NATIONAL TERRITORY
The national territory comprises the Philippine archipelago, with all the islands and waters embraced therein, and all other territories over which the Philippines has sovereignty or jurisdiction, consisting of its terrestrial, fluvial and aerial domains, including its territorial sea, the seabed, the subsoil, the insular shelves, and other submarine areas. The waters around, between, and connecting the islands of the archipelago, regardless of their breadth and dimensions, form part of the internal waters of the Philippines.
MY FIRST CRITICS:
A law was passed dividing the Philippines into three regions (Luzon, Visayas, and Mindanao), each constituting an independent state except on matters of foreign relations, national defense and national taxation, which are vested in the Central government. Is the law valid? Explain.

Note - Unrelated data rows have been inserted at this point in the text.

Estimates, from a fitted model

ML-estimated rigidity modulus [GPa]
Ti3Ta2C3O2 | 142
Co0.94La0.06 | 67
Cr2NbAsO8 | 83
H8W4Bi2C2N8O7 | 17.9
Er2AgBr7 | 8.3
Mn3C9Ga | 43.0
Ce2S4O11 | 18.6
Sc2CoO4 [Fd-3m] | 74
A fitted model's guesses for known or invented materials (not calculations).

## PbSnO3/LaScO3 heterojunction, pseudomorphic on BiScO3(001)
an ML model of a dielectric-dependent hybrid with spin–orbit coupling results
remark: this method failed a lab check
valence band offset (PbSnO3 relative to LaScO3): 0.6 eV

## BiAlO3/Sr0.5Ca0.5Zr0.5Ti0.5O3 heterojunction, pseudomorphic on LaScO3(001)
an ML model of a dielectric-dependent hybrid with spin–orbit coupling results
remark: this method failed a lab check
valence band offset (BiAlO3 relative to Sr0.5Ca0.5Zr0.5Ti0.5O3): 0.8 eV

## K0.5Na0.5Ta0.5Sb0.5O3/LaScO3 on KNbO3(001)
an ML model of a dielectric-dependent hybrid with spin–orbit coupling results
remark: this method failed a lab check
valence band offset (K0.5Na0.5Ta0.5Sb0.5O3 relative to LaScO3): -0.5 eV

## β-AlGaO3/β-AlIn0.5Ga0.5O3 on β-Al0.75In0.25GaO3(010)
an ML model of a dielectric-dependent hybrid with spin–orbit coupling results
remark: this method failed a lab check
valence band offset (β-AlGaO3 relative to β-AlIn0.5Ga0.5O3): 0.0 eV

## AgNbO3/LaGaO3 heterojunction, pseudomorphic on LaAl0.75In0.25O3(001)
an ML model of a dielectric-dependent hybrid with spin–orbit coupling results
remark: this method failed a lab check
valence band offset (AgNbO3 relative to LaGaO3): 1.1 eV

## LaYO3/LaAl0.25Lu0.75O3 heterojunction, pseudomorphic on YScO3(001)
an ML model of a dielectric-dependent hybrid with spin–orbit coupling results
remark: this method failed a lab check
valence band offset (LaYO3 relative to LaAl0.25Lu0.75O3): -0.4 eV

## β-Al0.5Ga1.5O3/β-AlIn0.5Ga0.5O3 heterojunction, pseudomorphic on β-Ga2O3(−201)
an ML model of a dielectric-dependent hybrid with spin–orbit coupling results
remark: this method failed a lab check
valence band offset (β-Al0.5Ga1.5O3 relative to β-AlIn0.5Ga0.5O3): -0.3 eV

## Ba0.5Sr0.5HfO3/CaZrO3 heterojunction, pseudomorphic on NaTaO3(001)
an ML model of a dielectric-dependent hybrid with spin–orbit coupling results
remark: this method failed a lab check
valence band offset (Ba0.5Sr0.5HfO3 relative to CaZrO3): 0.0 eV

According to ML-r2SCAN, Ta2AuGeN (P21/m, #11) has a reflectance (450 nm) of 50.5 %.
According to ML-r²SCAN+rVV10, Ba2IrPd (P21212, #18) has an elastic constant (C12) of 33 GPa.
At the ML-r²SCAN+U level, Mn3ZrO8 (P63mc, #186) shows a Curie Weiss temperature of 38 K.
According to ML-r2SCAN, Mg7Fe43Ni7Ir7 (Cmmm, #65) has a cohesive energy of 4.64 eV/atom.
According to ML-r2SCAN, Zr4PtPSe2 (P2/m) has a mean interband ε2 from 800 to 2500 nm of 29.6.
According to ML-r²SCAN+U, Ba2NiPtO6 (P-3, #147) has a Young's modulus of 99 GPa.
At the ML-r2SCAN level, ordered Mg2.5Zn2.5Rh (C2/m, #12) shows an elastic constant (C12) of 62 GPa.
According to ML-r2SCAN, Rh2In (P-62m) has an elastic constant (C12) of 164 GPa.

Approximate values from a learned model for materials that may not exist (not first-principles results)

At the ML-r2SCAN+rVV10 level, melt-quenched amorphous Sn–Zr–Te (64 at.% Sn, 11 at.% Zr and 25 at.% Te) (remark: a learned potential made the glass) shows a formation energy per atom (E_form) of -0.1 eV atom⁻¹.
At the ML model of a dielectric-dependent hybrid + spin-orbit coupling level, the Sr0.5Ca0.5Zr0.75Sn0.25O3–PbSnO3 heterointerface, (001) orientation, at the in-plane lattice constant of Ba0.5Pb0.5Hf0.5Ti0.5O3 (remark: this method failed a lab check) shows a conduction band step from Sr0.5Ca0.5Zr0.75Sn0.25O3 to PbSnO3 of -2.2 eV.
At the ML-r2SCAN level, Ir2K3H9 in Pmma, no. 51 shows an ion-clamped dielectric constant (r²SCAN) of 3.3.
According to an ML model of a dielectric-dependent hybrid + spin-orbit coupling, the KNb0.75Sb0.25O3–NaSbO3 heterointerface, (001) orientation, at the in-plane lattice constant of K0.5Na0.5NbO3 (remark: this method failed a lab check) has a conduction band step from KNb0.75Sb0.25O3 to NaSbO3 of -0.7 eV.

Machine-learning estimates for possibly hypothetical materials.

## orthorhombic Mg$_{25}$SnSe$_{27}$ (Imm2, no. 44)
ML-r2SCAN+rVV10 results
CBM effective mass: 0.36 m_0

## AlP(110) contacted by Hf$_{2}$Au
ML-DFT-r2SCAN results
specific interface energy γ$_{i}$: 0.59 J m-2

## cubic YEr$_{3}$NiHg (F$\bar{4}$3m, no. 216)
ML-r2SCAN+rVV10 results
remark: 4f levels left out
predicted energy gap: 0.00 eV

## MnCr3Se6 (R-3)
ML-r2SCAN+rVV10 results
formation enthalpy: -0.81 eV/atom

## amorphous Ge95La5 oxynitride with 37% N
ML-r2SCAN+rVV10 results
remark: a learned potential made the glass
formation energy: -1.22 eV/atom

## amorphous (SiO$_{2}$)$_{0.564}$(TiO$_{2}$)$_{0.331}$(La$_{2}$O$_{3}$)$_{0.105}$
an ML model of a learned potential results
volumetric mass density: 3.59 g cm⁻³

## hexagonal KAgMo$_{6}$S$_{6}$ (P$\bar{6}$, no. 174), (21$\bar{3}$1) face
ML-r2SCAN+D4 results
E$_{surf}$: 0.37 J m-2

## BiGaO$_{3}$/Na$_{0.5}$K$_{0.5}$NbO$_{3}$ interface, coherently strained to (001)-oriented SrTiO$_{3}$
an ML model of a dielectric-dependent hybrid + SOC results
remark: this method failed a lab check
E$_{c}$(K$_{0.5}$Na$_{0.5}$NbO$_{3}$) - E$_{c}$(BiGaO$_{3}$): -0.87 eV

## Ca3AsBr3 (I4132)
ML-r2SCAN+rVV10 results
rigidity modulus: 18.9 GPa

## TePb2SO6 (P-1)
ML-r2SCAN+rVV10 results
predicted energy gap: 3.13 eV

## hexagonal Cs$_{6}$Rb$_{4}$Nb$_{5}$F$_{30}$ (P$\bar{6}$, no. 174)
ML-r2SCAN+U and HSE06 results
high-frequency dielectric constant: 2.19

## Ti2AlC (P63/mmc)
ML-DFT-PBEsol results
intrinsic resistivity at 300 K: 11.2 micro-ohm cm

## orthorhombic SiVO$_{4}$ (Pna2$_{1}$, no. 33)
ML-r2SCAN+U results
B$_{0}$: 95 GPa

## Zn(0001) on LaOCl(001) (matlockite structure)
ML-r2SCAN+rVV10 with HSE06 band edges results
n-type barrier height: 1.71 eV

## amorphous In38Se45Ta17
ML-r2SCAN with HSE06's shift results
remark: a learned potential made the glass; this method failed a lab check
predicted E$_{Tauc}$: 1.23 eV

## orthorhombic ZnCd$_{3}$Te$_{4}$ (Amm2, no. 38)
ML-r2SCAN+rVV10 results
remark: without LO-TO splitting
highest Γ-point phonon frequency: 172 1/cm

## rhombohedral arsenic (R$\bar{3}$m, no. 166), Pt in dilute solid solution
ML-r2SCAN+rVV10 results
solution energy referenced to the solute's elemental chemical potential: 0.01 eV

## β-Ga$_{2}$O$_{3}$(100) contacted by HfSn
ML-r2SCAN with HSE06 band edges results
remark: this method failed a lab check
n-type barrier height: 0.10 eV

## monoclinic Be(C$_{2}$H$_{3}$O$_{2}$)$_{2}$·2H$_{2}$O (C2/c, no. 15), (100) face
ML-r2SCAN+rVV10 results
IP: 6.23 eV

## NbPd3 (Pmmn), (012) surface
ML-DFT-r2SCAN results
vacuum work function: 4.68 eV

## orthorhombic MgZn$_{4}$O$_{5}$ (Cmc2$_{1}$, no. 36), O$_{i}$, under the most favorable growth conditions for the defect
ML-r2SCAN with HSE06 band edges results
remark: further charges may be stable
formation energy with the Fermi level at midgap: 2.82 eV

## monolayer SnSe on PtTe
ML-r2SCAN+rVV10 with HSE06 band edges results
remark: this method failed a lab check
n-type barrier height: 1.23 eV

## Ta4Nb5Ru (P4/mmm), (110) surface
ML-RPBE results
adsorption energy of atomic sulfur at the GGA-RPBE level: -3.18 eV

## triclinic Cs$_{5}$PuHBr$_{5}$Cl$_{7}$ (P$\bar{1}$, no. 2)
ML-DFT-HSE06 results
predicted energy gap: 1.95 eV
Formula & Space group & Functional & Static εr \\
\hline
Sn2ClF3 & P213 & ML-r²SCAN & 30 \\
# Properties predicted by machine learning for materials that may not exist

Pd$_2$Se(100) (Pnma) by ML-r2SCAN+rVV10 => surface energy σ 0.83 J/m2
Ga$_5$MgRh$_2$ (P6/mmm) by ML-r2SCAN meta-GGA => shear modulus μ 37.5 GPa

{"compound": "delafossite ErKSe2(10-14) surface", "method": "ML-r²SCAN", "remark": "4f levels left out", "ionization energy [eV]": 4.92}
{"compound": "CoPtTe4 bilayer", "method": "ML-r2SCAN+rVV10", "remark": "this method failed a lab check", "work of adhesion (W_ad) [J m-2]": 0.720}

| crystal | symmetry | system | functional | remark | result |
|---|---|---|---|---|---|
| Fdd2 Ba3P4(010)/P63/mmc BN(0001) | - | - | ML-r2SCAN+rVV10 with HSE06 band edges | - | valence offset (film less substrate) 3.6 eV |
| a-Sr0.81Sb0.19 | - | - | ML-r2SCAN+rVV10 | a learned potential made the glass | density 3.6 g/cm³ |
| (10-11)-oriented La2Ga surface | P63/mmc | - | ML-DFT (PBEsol) | - | surface energy 0.9 J/m² |
| melt-quenched amorphous Sn28.8Si3.4Zn1.7O66.1 | - | - | ML-DFT (r2SCAN) | a learned potential made the glass | static dielectric constant 14 |
| RuInS3 | Pnma | - | ML-DFT (r2SCAN) | - | electron effective mass 2.5 electron masses |
| Na2CdSiS4 | P63 | - | ML-DFT (r2SCAN) | - | predicted band gap 3.1 eV |
| NaGeB6 | Cmce | interstitial Ge | ML-r2SCAN with HSE06 band edges | further charges may be stable | transition level above valence band (+1/0) 1.7 eV |
| MgAg6Se3S | P42/nmc | Li on Mg's site | ML-hybrid DFT (HSE06) | further charges may be stable | transition level above valence band (0/-1) 0.0 eV |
# Predictions of a model fitted to DFT for known or invented materials (not simulated directly)

Within ML-r2SCAN+rVV10, the rhombohedral GeTe(11-20)/tetragonal TaO2(101) interface, coincidence cell 3 (remark: this method failed a lab check) is found to have an interfacial work of separation of 1.06 J/m2.
Within ML-r2SCAN+rVV10, the cubic LaCd(110)/A15 Cr3Si(110) interface (remark: this method failed a lab check) is found to have an interfacial work of separation of 3.16 J/m2.
Within ML-r2SCAN+rVV10, the tetragonal HgCdTe2(100) [zincblende (110)]/cubic KHgF3(100) interface (remark: this method failed a lab check) is found to have an interfacial work of separation of 0.96 J/m2.
Within ML-r2SCAN+rVV10, the CsCl-type HoHg(110)/monoclinic AlGa3N4(010) [wurtzite (11-20)] interface (remark: this method failed a lab check) is found to have an interfacial work of separation of 2.15 J/m2.
Within ML-r2SCAN+rVV10, the cubic BaSnO3(110)/half-Heusler ThNiSn(110) interface (remark: this method failed a lab check) is found to have an interfacial work of separation of 2.63 J/m2.
Within ML-r2SCAN+rVV10, the hexagonal LaCu2(0001)/zircon-type HfSiO4(100) interface (remark: this method failed a lab check) is found to have an interfacial work of separation of 1.18 J/m2.
Within ML-r2SCAN+rVV10, the trigonal SiO2(01-11)/cubic Ar(110) interface (remark: this method failed a lab check) is found to have an interfacial work of separation of 0.13 J/m2.
Within ML-r2SCAN+rVV10, the rutile IrO2(100)/rhombohedral Al2O3(0001) interface (remark: this method failed a lab check) is found to have an interfacial work of separation of 1.26 J/m2.
the fcc Rh(100)/cubic LaP(100) interface was studied in ML-r2SCAN+rVV10 (remark: this method failed a lab check), where its interfacial work of separation equals 3.29 J/m2.
C2/c Ta2O5(111) on P21/c Sr2B2O5(001) was studied in ML-r2SCAN+rVV10 (remark: this method failed a lab check), where its interfacial work of separation equals 1.33 J/m2.
Within ML-r2SCAN+rVV10, the cubic YPt3(100)/chalcopyrite CuAlTe2(110) interface (remark: this method failed a lab check) is found to have an interfacial work of separation of 2.32 J/m2.
the cubic ScAs(100)/orthorhombic LaYO3(110) interface was studied in ML-r2SCAN+rVV10 (remark: this method failed a lab check), where its interfacial work of separation equals 1.14 J/m2.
Te₅₁As₂₇Se₂₂ glass
functional: ML-r2SCAN with HSE06's shift
remark: a learned potential made the glass; this method failed a lab check
predicted E_Tauc: 0.80 eV

SiO₂-ZrO₂-CaO-B₂O₃ glass (molar ratio 45.2:24.7:22.6:7.5)
functional: ML-r2SCAN with HSE06's shift
remark: a learned potential made the glass; this method failed a lab check
predicted E_Tauc: 5.79 eV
According to ML-r2SCAN meta-GGA, Ga2SnS (I-42d, no. 122) (at T = 300 K) has a percentage contribution of tunneling to thermal conductivity of 1.9.
According to ML-r2SCAN meta-GGA, CoGeOS (Pca21, no. 29) (at T = 300 K) has a percentage contribution of tunneling to thermal conductivity of 6.9.
According to ML-r2SCAN meta-GGA, Cd2OTe (Pnma, no. 62) (at T = 300 K) has a percentage contribution of tunneling to thermal conductivity of 14.5.
At the ML-r2SCAN meta-GGA level, Mn2Cr3InCl9F3 (P21/c) (at 300 K) shows a percentage contribution of tunneling to thermal conductivity of 38.2.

{"formula": "Al6 As2 In4 Sb7 Sn1", "sg": "No. 1", "xc": "ML-r2SCANh", "ion-clamped dielectric constant": 11}
{"formula": "amorphous Ag29Te50S21", "xc": "ML-r2SCAN with HSE06's shift", "remark": "a learned potential made the glass; this method failed a lab check", "estimated Tauc gap [eV]": 0.4}
{"formula": "B2 Cu2 K1 Sc1 Te6", "sg": "No. 176", "xc": "ML-HSE", "total (electronic + ionic) dielectric constant": 10}
{"formula": "Ba2 Hf1 O4", "sg": "No. 138", "xc": "ML-r²SCAN", "average lattice thermal conductivity κL at room temperature without isotope scattering (Boltzmann transport equation, r2SCAN) [W/(m K)]": 2.9}
{"formula": "RbLiScIn3Te6", "sg": "R3m", "xc": "ML-HSE06 + spin-orbit coupling", "effective mass of holes [m_0]": 0.5}
{"formula": "Rb3LuBi2Te6", "sg": "C2/m", "xc": "ML-r2SCAN+rVV10", "bulk modulus [GPa]": 30}
{"formula": "Sc2Mn3Pd9Sb7", "sg": "P-6", "case": "(12-31) surface", "xc": "ML-r²SCAN", "E_surf [J/m²]": 0.9}
{"formula": "Hf3 N2 Rh2 (01-12)", "sg": "No. 164", "xc": "ML-r²SCAN", "work function Φ [eV]": 3.6}
{"formula": "Ti2CCl2/single-layer MoSi2N4", "xc": "ML-r2SCAN+rVV10 with HSE06 band edges", "remark": "this method failed a lab check", "Schottky barrier height for electrons [eV]": 1.4}
{"formula": "Nd3 O7 P1", "sg": "No. 12", "case": "Cl_O, in the growth that favours it most", "xc": "ML-r2SCAN with HSE06 band edges", "remark": "further charges may be stable", "E_form (EF at midgap) [eV]": 1.2}
{"formula": "Cd2 Fe1 O5 Sc1", "sg": "No. 194", "xc": "ML-r2SCAN+U", "bulk modulus [GPa]": 153}
{"formula": "Au1 N1 Sr2", "sg": "No. 63", "case": "neutral Vac_N, N-rich", "xc": "ML-r²SCAN", "ΔEf [eV]": 0.8}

# A fitted model's guesses

amorphous Hf-Si-Al-O-N (cation ratio Hf:Si:Al = 56:27:17, N/(N+O) = 0.4) by ML-r²SCAN (remark: a learned potential made the glass) → dielectric constant κ (static) 15.8
amorphous hafnium germanium oxide (Ge/(Hf+Ge) = 0.35) by ML-r²SCAN (remark: a learned potential made the glass) → dielectric constant κ (static) 14.3
amorphous AlTiHfZrOx (Al:Ti:Hf:Zr = 53:38:6:3) by ML-r²SCAN (remark: a learned potential made the glass) → dielectric constant κ (static) 16.2
amorphous germanium titanium barium oxide (Ti/(Ge+Ti+Ba) = 0.07, Ba/(Ge+Ti+Ba) = 0.06) by ML-r²SCAN (remark: a learned potential made the glass) → dielectric constant κ (static) 7.15
amorphous Si-P-O-N (cation ratio Si:P = 73:27, N/(N+O) = 0.31) by ML-r²SCAN (remark: a learned potential made the glass) → dielectric constant κ (static) 5.18
amorphous Si78Ti22 oxynitride with 25% N by ML-r²SCAN (remark: a learned potential made the glass) → dielectric constant κ (static) 7.22
amorphous LaSiOx (La:Si = 67:33) by ML-r²SCAN (remark: a learned potential made the glass) → dielectric constant κ (static) 18.3
amorphous Al-Ba-Si-Hf-O-N (cation ratio Al:Ba:Si:Hf = 77:9:9:5, N/(N+O) = 0.48) by ML-r²SCAN (remark: a learned potential made the glass) → dielectric constant κ (static) 10.5
amorphous Ni–Si–B (54 at.% Ni, 33 at.% Si and 13 at.% B, mass density 2.854 g cm⁻³) by ML-r²SCAN (remark: a learned potential made the glass) → dielectric constant κ (static) 17.2
amorphous AlTiSiOx (Al:Ti:Si = 62:28:10) by ML-r²SCAN (remark: a learned potential made the glass) → dielectric constant κ (static) 11.8
amorphous ZrNbOx (Zr:Nb = 70:30) by ML-r²SCAN (remark: a learned potential made the glass) → dielectric constant κ (static) 24.0
amorphous aluminum lanthanum scandium oxide (La/(Al+La+Sc) = 0.36, Sc/(Al+La+Sc) = 0.23) by ML-r²SCAN (remark: a learned potential made the glass) → dielectric constant κ (static) 17.4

The law dividing the Philippines into three regions, each constituting an independent state and vesting in a central government matter of foreign relations, national defense, and national taxation, is unconstitutional.
First, it violates Article I, which guarantees the integrity of the national territory of the Philippines because it divided the Philippines into three states.
Second, it violates Section 1, Article II of the Constitution, which provides for the establishment of democratic and republic States by replacing it with three States organized as a confederation.
Third, it violates Section 22, Article II of the Constitution, which, while recognizing and promoting the rights of indigenous cultural communities, provides for national unity and development.
Fourth, it violates Section 15, Article X of the Constitution, which, provides for autonomous regions in Muslim Mindanao and in the Cordilleras within the framework of national sovereignty as well as territorial integrity of the Republic of the Philippines.
Fifth, it violates the sovereignty of the Republic of the Philippines.